**TRY IT**
From the tangent line problem below, list the titles of all the numbered steps (01, 02 and so on), in the order they appear.

Chapter 2: Problem 26
A function \(f\) and an \(x\) -value \(a\) are given. Approximate the equation of the tangent line to the graph of \(f\) at \(x=a\) by numerically approximating \(f^{\prime}(a),\) using \(h=0.1 .\) $$f(x)=\cos x, x=0$$
Short Answer
Expert verified
The equation of the tangent line is \( y = 1 - 0.05x \).
Step by step solution
01
Understand the Problem
We are given the function \( f(x) = \cos x \) and the point \( a = 0 \). We need to find the equation of the tangent line at \( x = a \) by approximating the derivative \( f'(a) \) using a small interval \( h = 0.1 \).
02
Use the Difference Quotient
The derivative \( f'(a) \) at \( x = a \) can be approximated using the difference quotient:\[f'(a) \approx \frac{f(a + h) - f(a)}{h}\]Substitute \( f(x) = \cos x \), \( a = 0 \), and \( h = 0.1 \) into the formula.
03
Evaluate the Function at Relevant Points
Calculate \( f(0) = \cos(0) = 1 \) and \( f(0.1) = \cos(0.1) \). We use these in the difference quotient. Using a calculator, find \( f(0.1) \approx 0.995 \).

**SUPPLIED ENTRIES**
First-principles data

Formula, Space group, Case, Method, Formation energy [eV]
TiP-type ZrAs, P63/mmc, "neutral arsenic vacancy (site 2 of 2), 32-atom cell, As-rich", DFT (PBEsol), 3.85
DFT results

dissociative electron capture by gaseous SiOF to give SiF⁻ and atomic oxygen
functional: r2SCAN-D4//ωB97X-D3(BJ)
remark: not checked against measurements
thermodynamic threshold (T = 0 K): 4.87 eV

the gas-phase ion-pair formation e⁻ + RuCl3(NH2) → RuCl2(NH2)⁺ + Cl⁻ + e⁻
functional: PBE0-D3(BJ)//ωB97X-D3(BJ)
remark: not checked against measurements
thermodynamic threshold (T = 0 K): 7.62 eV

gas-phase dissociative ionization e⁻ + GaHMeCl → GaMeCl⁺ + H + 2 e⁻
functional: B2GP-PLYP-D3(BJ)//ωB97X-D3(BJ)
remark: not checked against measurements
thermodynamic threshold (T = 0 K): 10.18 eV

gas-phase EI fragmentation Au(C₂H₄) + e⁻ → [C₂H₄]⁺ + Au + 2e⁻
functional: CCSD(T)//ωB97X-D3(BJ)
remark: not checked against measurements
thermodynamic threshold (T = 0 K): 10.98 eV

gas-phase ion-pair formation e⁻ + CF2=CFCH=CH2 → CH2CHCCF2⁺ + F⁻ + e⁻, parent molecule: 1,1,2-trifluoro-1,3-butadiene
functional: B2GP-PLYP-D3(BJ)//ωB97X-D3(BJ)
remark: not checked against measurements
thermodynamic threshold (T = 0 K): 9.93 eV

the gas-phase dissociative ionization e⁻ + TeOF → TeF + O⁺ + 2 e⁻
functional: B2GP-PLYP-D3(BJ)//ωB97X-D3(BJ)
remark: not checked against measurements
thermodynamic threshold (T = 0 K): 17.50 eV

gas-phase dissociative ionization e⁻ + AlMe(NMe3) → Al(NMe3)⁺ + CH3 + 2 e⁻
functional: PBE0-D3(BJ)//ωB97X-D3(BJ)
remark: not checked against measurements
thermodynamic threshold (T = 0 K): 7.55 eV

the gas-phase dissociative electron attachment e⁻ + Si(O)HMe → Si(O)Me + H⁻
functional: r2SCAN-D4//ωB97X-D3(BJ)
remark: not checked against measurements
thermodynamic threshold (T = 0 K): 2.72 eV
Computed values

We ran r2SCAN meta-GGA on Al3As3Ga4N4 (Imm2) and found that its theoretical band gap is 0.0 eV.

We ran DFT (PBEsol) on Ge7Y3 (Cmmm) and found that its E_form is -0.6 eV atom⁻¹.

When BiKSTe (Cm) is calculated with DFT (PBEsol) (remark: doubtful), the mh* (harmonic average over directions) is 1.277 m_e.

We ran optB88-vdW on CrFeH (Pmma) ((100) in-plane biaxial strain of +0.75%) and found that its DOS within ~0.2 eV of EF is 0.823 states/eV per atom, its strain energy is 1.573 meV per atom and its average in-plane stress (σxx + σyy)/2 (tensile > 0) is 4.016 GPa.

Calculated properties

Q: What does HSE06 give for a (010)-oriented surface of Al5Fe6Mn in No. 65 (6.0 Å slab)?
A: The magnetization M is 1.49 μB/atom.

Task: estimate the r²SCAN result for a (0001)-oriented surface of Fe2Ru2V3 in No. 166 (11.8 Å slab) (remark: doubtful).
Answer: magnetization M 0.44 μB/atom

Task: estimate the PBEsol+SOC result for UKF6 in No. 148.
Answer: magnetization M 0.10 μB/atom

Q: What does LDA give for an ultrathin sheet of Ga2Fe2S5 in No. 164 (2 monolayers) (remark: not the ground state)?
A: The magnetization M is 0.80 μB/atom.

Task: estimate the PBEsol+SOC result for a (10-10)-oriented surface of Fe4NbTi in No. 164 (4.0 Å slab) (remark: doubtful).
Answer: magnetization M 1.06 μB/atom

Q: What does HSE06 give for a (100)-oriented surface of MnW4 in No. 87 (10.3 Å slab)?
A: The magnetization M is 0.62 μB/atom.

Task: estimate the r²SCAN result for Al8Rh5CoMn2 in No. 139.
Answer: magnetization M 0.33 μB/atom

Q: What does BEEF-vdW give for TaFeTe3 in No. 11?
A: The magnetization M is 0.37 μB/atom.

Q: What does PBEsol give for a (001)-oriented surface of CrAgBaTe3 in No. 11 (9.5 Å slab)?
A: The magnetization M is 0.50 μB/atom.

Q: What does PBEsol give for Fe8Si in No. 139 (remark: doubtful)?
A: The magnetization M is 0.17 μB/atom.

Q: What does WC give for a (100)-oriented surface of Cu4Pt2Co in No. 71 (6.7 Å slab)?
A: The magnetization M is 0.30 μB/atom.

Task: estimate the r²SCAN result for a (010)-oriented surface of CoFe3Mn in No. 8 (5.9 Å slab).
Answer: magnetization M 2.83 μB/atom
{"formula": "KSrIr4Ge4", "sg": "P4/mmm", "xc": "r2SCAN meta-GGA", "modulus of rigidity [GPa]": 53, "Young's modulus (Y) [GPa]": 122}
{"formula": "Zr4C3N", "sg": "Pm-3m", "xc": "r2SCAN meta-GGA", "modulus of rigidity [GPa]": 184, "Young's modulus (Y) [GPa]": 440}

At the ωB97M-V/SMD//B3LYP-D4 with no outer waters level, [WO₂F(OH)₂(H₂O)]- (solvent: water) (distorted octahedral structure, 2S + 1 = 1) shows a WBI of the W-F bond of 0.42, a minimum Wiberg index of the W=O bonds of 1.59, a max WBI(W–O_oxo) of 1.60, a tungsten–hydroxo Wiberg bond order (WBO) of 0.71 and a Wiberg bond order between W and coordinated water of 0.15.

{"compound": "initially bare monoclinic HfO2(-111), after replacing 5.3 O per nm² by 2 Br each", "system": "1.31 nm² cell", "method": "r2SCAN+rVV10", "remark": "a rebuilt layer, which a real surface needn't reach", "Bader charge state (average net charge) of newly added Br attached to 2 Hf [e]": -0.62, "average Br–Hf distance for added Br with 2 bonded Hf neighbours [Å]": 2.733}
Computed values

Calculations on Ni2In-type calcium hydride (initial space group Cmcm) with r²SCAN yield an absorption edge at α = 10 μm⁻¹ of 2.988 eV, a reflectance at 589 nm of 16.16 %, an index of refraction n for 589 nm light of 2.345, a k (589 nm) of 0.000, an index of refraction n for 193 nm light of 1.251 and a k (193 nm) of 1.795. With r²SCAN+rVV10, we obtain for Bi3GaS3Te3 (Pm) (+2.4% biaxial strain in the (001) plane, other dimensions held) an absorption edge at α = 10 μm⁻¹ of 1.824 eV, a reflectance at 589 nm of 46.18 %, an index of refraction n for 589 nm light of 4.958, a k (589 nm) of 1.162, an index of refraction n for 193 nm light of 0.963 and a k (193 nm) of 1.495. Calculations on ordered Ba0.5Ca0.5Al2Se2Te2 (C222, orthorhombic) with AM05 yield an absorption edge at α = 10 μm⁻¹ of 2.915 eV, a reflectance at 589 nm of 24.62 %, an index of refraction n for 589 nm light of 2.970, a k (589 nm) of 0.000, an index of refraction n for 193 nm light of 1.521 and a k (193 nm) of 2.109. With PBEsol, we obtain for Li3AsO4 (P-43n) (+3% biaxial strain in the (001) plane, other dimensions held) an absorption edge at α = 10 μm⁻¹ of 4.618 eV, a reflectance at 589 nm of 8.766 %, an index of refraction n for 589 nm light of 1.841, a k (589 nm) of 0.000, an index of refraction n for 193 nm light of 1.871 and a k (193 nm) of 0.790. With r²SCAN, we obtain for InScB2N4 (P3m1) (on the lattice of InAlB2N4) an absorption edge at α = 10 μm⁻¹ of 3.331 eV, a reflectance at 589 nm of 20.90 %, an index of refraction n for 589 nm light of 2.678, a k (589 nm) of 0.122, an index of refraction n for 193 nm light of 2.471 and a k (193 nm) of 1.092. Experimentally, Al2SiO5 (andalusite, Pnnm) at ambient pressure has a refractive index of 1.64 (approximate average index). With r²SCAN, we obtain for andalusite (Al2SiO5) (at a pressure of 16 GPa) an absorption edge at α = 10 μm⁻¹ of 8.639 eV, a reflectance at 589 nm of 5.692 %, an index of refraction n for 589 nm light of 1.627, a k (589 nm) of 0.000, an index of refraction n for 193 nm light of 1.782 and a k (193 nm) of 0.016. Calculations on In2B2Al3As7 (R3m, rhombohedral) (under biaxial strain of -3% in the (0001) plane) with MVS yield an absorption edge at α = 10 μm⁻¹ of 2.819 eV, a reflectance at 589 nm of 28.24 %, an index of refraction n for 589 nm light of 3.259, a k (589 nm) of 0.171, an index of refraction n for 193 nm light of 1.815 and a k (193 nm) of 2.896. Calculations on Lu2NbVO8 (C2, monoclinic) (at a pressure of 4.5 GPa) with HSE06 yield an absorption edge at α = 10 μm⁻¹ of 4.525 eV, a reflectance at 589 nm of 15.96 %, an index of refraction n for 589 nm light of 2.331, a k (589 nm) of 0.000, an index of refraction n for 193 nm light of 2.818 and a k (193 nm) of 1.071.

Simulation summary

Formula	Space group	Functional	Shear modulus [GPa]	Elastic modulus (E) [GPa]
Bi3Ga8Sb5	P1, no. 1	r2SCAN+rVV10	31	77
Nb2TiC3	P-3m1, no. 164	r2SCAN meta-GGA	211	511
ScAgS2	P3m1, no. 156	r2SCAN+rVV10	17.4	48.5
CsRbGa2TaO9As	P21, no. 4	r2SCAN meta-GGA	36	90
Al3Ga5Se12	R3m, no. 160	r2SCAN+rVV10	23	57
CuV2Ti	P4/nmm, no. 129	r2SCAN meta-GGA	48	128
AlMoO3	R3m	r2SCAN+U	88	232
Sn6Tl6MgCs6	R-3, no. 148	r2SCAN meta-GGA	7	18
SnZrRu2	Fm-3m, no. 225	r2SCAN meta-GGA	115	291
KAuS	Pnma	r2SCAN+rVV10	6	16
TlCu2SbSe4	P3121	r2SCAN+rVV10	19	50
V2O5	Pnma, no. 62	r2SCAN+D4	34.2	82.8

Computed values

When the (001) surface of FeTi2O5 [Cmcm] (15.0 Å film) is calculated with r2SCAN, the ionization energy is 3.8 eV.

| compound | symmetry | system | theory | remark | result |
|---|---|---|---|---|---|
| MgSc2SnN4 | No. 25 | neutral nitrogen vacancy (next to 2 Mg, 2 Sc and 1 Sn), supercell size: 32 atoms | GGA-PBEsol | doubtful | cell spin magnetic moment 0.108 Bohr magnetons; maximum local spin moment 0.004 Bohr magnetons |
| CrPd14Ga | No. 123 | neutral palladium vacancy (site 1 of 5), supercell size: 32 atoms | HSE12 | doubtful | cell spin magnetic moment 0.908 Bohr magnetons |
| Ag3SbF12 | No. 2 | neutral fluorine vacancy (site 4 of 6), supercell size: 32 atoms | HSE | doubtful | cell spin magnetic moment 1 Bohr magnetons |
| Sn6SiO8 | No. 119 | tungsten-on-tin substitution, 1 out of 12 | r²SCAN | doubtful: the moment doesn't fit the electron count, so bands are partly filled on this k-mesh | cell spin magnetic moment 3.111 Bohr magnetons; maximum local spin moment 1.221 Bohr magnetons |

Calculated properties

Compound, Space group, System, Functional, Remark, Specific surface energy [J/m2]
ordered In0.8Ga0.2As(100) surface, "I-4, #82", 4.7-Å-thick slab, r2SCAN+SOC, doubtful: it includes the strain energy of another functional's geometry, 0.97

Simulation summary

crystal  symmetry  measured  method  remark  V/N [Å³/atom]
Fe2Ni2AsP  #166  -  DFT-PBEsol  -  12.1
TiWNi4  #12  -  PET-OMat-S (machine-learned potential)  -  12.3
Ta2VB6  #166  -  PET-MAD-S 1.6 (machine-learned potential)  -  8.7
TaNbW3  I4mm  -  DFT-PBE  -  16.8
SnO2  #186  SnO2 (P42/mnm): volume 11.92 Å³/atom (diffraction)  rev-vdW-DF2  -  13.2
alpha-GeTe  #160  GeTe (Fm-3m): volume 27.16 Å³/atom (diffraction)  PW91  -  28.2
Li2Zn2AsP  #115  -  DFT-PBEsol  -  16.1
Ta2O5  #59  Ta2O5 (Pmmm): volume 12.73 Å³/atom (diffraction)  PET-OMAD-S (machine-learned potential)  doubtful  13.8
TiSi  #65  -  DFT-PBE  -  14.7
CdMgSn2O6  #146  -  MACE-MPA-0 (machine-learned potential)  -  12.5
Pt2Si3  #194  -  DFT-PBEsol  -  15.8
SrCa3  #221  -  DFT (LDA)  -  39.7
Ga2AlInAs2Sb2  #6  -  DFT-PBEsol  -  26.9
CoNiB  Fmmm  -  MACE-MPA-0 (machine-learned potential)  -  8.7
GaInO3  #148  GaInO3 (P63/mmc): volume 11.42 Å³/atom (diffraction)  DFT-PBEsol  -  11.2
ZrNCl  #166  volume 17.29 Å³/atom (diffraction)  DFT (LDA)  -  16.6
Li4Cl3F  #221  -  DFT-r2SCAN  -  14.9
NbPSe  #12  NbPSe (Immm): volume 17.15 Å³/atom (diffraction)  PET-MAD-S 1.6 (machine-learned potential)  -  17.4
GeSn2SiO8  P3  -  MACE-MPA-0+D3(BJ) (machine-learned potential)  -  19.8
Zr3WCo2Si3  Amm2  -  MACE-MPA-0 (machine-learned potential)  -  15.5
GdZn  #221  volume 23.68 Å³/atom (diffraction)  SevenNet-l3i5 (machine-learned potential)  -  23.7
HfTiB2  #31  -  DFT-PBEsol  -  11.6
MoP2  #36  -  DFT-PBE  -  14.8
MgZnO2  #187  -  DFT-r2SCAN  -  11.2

**WRITTEN SOLUTION**
- Understand the Problem
- Use the Difference Quotient
- Evaluate the Function at Relevant Points